Sharing Treuer's fondness for collecting tales is the novel's Doctor Apelles, an underemployed linguist who pursues an austere, solitary existence. His most cherished document is in a language that only he can translate, and it sends him head over heels in love with love. Early on, Apelles tramps through the Canadian woods to interview an elderly woman who speaks a vanishing Ojibwe dialect. Delighted to meet a rare soul who, literally, speaks her language, she unleashes a veritable flood of stories.
"I was thinking of a particular person when I wrote that scene," says Treuer, lighting a Marlboro. "A woman named Nancy Jones. She lives on a reserve in Canada, has a bunch of kids—including twin sons who are my best friends—and holds the world record for beaver-skinning." Jones, a renowned linguist herself, has held the beaver record since 1971—stripping an intact carcass to a fully skinned and stretched pelt in 22 minutes. The average is 45. "She's a remarkable woman," Treuer continues, "in her late 60s, raised in seasonal camps, very adept at the seasonal lifestyle."
Growing up on the Leech Lake Reservation as one of six children of an Austrian Holocaust survivor and an Ojibwe tribal judge provided Treuer with the opportunity to pick up more than a little seasonal lore. And he's not inclined to allow his knife to get rusty. During his sabbatical, he, his wife—writer Gretchen Potter—and their eight-month-old daughter Elsina, will be spending most of their time in a renovated cabin on family land near Bemidji. Treuer the younger sleeps in a blanket made of beaver pelts skinned by her father. "They're the softest thing in the world," he says.

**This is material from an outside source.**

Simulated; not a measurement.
{"formula": "NiCu2Al3", "space_group": "P4/mmm", "property": "relaxed structure and formation energy", "method": {"name": "r²SCAN", "program": "dft", "known_error": "On alloys and other crystals with few anions or none in our tests, it missed measured formation enthalpies by 0.05 eV per atom and volumes by 1.5% on average. Its competing phases and elements may have used any of our builds. Put on one zero, their energies agreed within 0.13 meV per atom in nine of ten, but about one magnetic run in fifty ended in another state."}, "notes": ["A learned potential took the relaxation's first steps, and DFT finished it. No distortion of lower symmetry was looked for, except any that an order of spins or orbitals brings, so the crystal may be unstable against one.", "The hull is built from a list of measured and predicted phases of these elements, in the same method. Most of those were relaxed by a learned potential and then loosely by DFT, which in a few left the potential's cell as it was.", "In our tests the cohesive energies of 22 transition metals missed by 0.4 eV per atom on average, and a compound carries its elements' errors in proportion.", "The states at the Fermi level are averaged over about 0.1 eV.", "A label such as Al1 counts that element's sites, in the structure's order.", "The formation energy is relative to ferromagnetic fcc Ni, fcc Cu and fcc Al.", "Our list of phases has no other structure of this formula, so none was compared."], "values": {"formation_energy_eV_per_atom": -0.376, "energy_above_hull_meV_per_atom": 38, "cohesive_energy_eV_per_atom": 4.25, "band_gap_eV": 0.0, "states_at_fermi_level_per_eV_per_atom": 0.2, "unenhanced_sommerfeld_coefficient_mJ_per_K2_per_mol_of_atoms": 0.47, "density_g_per_cm3": 5.92, "volume_Å3_per_atom": 12.47, "magnetic_order": "none", "dimensions_of_bonding": 3, "is_polar": false, "nearest_neighbours_Å": {"Ni–Al": 2.48, "Cu–Al": 2.55}, "neighbours": {"Ni": "8 Al at 2.48 Å, 2 Cu at 2.90 Å and 4 Ni at 2.92 Å", "Cu": "8 Al (4 at 2.55 and 4 at 2.56 Å), 1 Ni at 2.90 Å and 5 Cu (4 at 2.92 and 1 at 2.98 Å)", "Al1": "8 Cu at 2.55 Å and 6 Al (4 at 2.92 and 2 at 3.01 Å)", "Al2": "4 Ni at 2.48 Å, 4 Cu at 2.56 Å and 6 Al (1 at 2.75, 4 at 2.92 and 1 at 3.01 Å)"}, "lowest_mixture_of_other_formulas": [{"formula": "Ni3CuAl6", "space_group": "Pm", "share_of_atoms": 0.351, "formation_energy_eV_per_atom": -0.556, "structure_is_from": "our own calculations"}, {"formula": "Cu9Al4", "space_group": "P-43m", "share_of_atoms": 0.342, "formation_energy_eV_per_atom": -0.23, "structure_is_from": "the Materials Project"}, {"formula": "NiCuAl3", "space_group": "P3m1", "share_of_atoms": 0.307, "formation_energy_eV_per_atom": -0.457, "structure_is_from": "our own calculations"}], "energy_above_that_mixture_meV_per_atom": 38}, "structure": {"cell": {"a": 2.922, "c": 8.767}, "sites": [["Ni", "1a", 0, 0, 0], ["Cu", "2g", 0, 0, 0.3303], ["Al", "1d", 0.5, 0.5, 0.5], ["Al", "2h", 0.5, 0.5, 0.1569]], "relaxed_in": "r²SCAN", "before_relaxation": {"source": "a calculated one from the Alexandria database", "space_group": "P4/mmm", "cell": {"a": 2.976, "c": 8.698}, "sites": [["Ni", "1a", 0, 0, 0], ["Cu", "2g", 0, 0, 0.3316], ["Al", "1d", 0.5, 0.5, 0.5], ["Al", "2h", 0.5, 0.5, 0.1581]]}}, "notes_on_the_results": {"notes": ["The relaxed crystal is itself among the listed phases, one from Alexandria.", "No lower state came from starting with parallel spins."]}, "run_times": {"relaxation_and_ground_state": ["The learned potential PET-OMat, first guess at the structure, which DFT may not use (6 atoms): 8 s on 4 vCPUs (Intel Xeon).", "r²SCAN single point, 5 runs (6 atoms): from 7 s (432 k-points, light settings) to 14 s (1,152 k-points) on 4 vCPUs (Intel Xeon), summing to 49 s.", "r²SCAN relaxation (6 atoms, 486 k-points, 6 steps): 15 s on 4 vCPUs (Intel Xeon).", "r²SCAN relaxation (6 atoms, 1,152 k-points, 5 steps): 13 s on 16 vCPUs (Intel Xeon).", "r²SCAN single point with band energies (6 atoms, 588 k-points, bands at 256 k-points): 13 s on 4 vCPUs (Intel Xeon).", "Together these used 9.1 vCPU-minutes."]}}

Treuer's aptitude with sharp objects extends to the foil: Before choosing a career as a writer, midway through his undergraduate days, Treuer trained in the hope of becoming an Olympic fencer. Ultimately, he collected an anthropology degree from Princeton and an M.A. and Ph.D. from the University of Michigan. This scholary side comes to the fore in Native American Fiction. Drawing from the work of authors such as Forrest Carter, James Fenimore Cooper, Louise Erdrich, Leslie Marmon Silko, James Welch, and Sherman Alexie, Treuer presents a commanding case for judging—and enjoying—Native fiction as literature, rather than binding it to notions of cultural authenticity. He has nothing but praise for contemporaries Erdrich, Welch, and Silko. Alexie is another matter.
"I give Alexie a hard time," Treuer says, taking a hit of his iced depth charge. "But he's a very imaginative writer. He's really gifted. But I don't think he made good on the promise of his first collection of short stories. I don't think he's held himself to the same standards. I think he presents a very narrow portrait of Indian life in his books, then promotes it as, 'This is what Indian life is like; this is what real Indian rez life is like.' I'm Indian, and my life isn't like that. I went to summer camp, Camp Chippewa for Boys. I learned to shoot, I learned to camp, I learned all kinds of things. And it was on the reservation!